We’ve been exploring, relishing, embracing the claim that the God of the universe entered history through the human life of Jesus of Nazareth. Matthew and Luke make that claim through birth stories and their match with the words, wonders, and lived life of the grown-up Jesus. John makes it directly when he proclaims that the divine Word of creation “became flesh and lived among us” and then backs it up with the signs, self-identification, and glory-radiating death of Jesus (Incidentally, we could have done this with the Gospel of Mark, too.)
That’s a lot to do! Congratulations on some awfully good reading and thinking!
Now two things remain for us:
We need a session to get our head and heart around incarnation, so let’s read!
Two things to recognize together as we begin:
1. The claim of incarnation doesn’t stop with the last word of John’s Gospel. It winds its way through the 27 books of the New Testament.
2. These multiple claims picture incarnation variously, so nuance becomes a category for us.
To put the data in play, let’s make our way through key passages, then we’ll compare and contrast the picture they paint
Below is a list of a very uncomprehensive, but representative list of incarnation-related passages outside Matthew, Luke, and John.
The second Gospel never says outright that Jesus is God. Its favorite title is “Son of God” which it asserts at the beginning (with Mark’s announcement that his Gospel is “the beginning of the good news about Jesus Christ, the Son of God” – 1.1) and end (with the centurion’s recognition at the foot of the cross, “Surely this man is the Son of God.” – 15.39) Between those two claims God himself (baptism and transfiguration – 1.11 and 9.7) confirm this status.
If Mark doesn’t have Jesus or any character claim that Jesus is God, there are nonetheless insinuations. For example…
Preachers quote poetry. It happens a lot, because the beauty and illustrative value work for many congregants. The Apostle Paul was a pastor and a preacher. In his letter to the church in Philippi, Pastor Paul wants that community to come together, instead of splintering, under the pressure they’re receiving from their neighbors in town. (1.28) So to illustrate the attitudes and actions that will help them to stay close and unified, Preacher Paul quotes an early Christian hymn that he and they have probably sung together. In it, we hear of a God-equal Jesus.

- **Prompt**:
Using the text on incarnation, answer these questions with numbered lines.
1. Through how many books of the New Testament does the text say the claim of incarnation winds its way?
2. What is the favorite title of the second Gospel, according to the text?
3. What does Preacher Paul quote in his letter to the church in Philippi?

- **Dataset entries**:
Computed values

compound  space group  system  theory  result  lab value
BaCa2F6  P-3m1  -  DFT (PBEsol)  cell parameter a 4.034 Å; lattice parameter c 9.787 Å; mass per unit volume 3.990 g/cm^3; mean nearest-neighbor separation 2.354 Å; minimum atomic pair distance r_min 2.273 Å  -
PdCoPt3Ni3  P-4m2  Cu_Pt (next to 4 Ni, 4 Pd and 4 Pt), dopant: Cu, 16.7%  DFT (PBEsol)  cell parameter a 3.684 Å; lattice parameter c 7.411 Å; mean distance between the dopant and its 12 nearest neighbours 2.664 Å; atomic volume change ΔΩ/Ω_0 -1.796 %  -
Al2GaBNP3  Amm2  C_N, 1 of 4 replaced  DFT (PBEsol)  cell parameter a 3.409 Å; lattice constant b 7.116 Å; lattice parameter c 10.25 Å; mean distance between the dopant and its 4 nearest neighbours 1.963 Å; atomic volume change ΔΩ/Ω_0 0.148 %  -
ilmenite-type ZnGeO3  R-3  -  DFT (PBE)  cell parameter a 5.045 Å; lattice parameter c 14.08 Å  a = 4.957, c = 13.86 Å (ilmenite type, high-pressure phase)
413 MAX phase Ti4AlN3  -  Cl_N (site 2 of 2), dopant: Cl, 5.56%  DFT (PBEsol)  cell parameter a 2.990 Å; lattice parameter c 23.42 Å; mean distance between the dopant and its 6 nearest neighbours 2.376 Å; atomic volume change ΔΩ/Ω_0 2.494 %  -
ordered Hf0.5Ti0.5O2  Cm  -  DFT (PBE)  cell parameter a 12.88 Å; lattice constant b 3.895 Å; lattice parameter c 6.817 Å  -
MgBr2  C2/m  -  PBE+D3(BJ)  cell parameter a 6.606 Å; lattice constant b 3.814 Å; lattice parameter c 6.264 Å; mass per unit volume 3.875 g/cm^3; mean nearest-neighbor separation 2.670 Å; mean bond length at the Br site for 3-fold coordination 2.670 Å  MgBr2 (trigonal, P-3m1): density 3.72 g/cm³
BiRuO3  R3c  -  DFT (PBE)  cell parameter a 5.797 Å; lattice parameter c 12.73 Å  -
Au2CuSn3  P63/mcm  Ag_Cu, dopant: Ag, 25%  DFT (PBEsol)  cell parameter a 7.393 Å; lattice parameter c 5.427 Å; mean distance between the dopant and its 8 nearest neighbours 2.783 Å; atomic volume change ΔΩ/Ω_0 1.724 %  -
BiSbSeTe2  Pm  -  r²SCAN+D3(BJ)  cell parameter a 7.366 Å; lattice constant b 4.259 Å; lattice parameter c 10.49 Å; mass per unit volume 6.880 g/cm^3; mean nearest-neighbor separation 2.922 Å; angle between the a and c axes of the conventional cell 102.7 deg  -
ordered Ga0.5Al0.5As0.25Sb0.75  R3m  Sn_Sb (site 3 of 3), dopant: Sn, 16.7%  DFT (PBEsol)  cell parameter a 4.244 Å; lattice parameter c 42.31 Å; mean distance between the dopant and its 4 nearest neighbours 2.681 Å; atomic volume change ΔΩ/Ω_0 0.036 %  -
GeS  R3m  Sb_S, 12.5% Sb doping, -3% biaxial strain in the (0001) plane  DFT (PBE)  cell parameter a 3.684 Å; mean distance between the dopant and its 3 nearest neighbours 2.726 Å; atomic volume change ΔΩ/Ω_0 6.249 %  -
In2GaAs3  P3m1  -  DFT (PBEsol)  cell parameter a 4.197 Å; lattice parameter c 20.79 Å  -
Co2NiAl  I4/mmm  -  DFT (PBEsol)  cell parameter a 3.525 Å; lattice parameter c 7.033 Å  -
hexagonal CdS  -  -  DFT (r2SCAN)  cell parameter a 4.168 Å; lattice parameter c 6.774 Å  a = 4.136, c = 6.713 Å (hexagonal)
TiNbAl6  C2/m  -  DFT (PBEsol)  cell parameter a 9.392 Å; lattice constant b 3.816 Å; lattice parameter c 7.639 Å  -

- **Response area**:
1. 27 books.
2. "Son of God."
3. An early Christian hymn.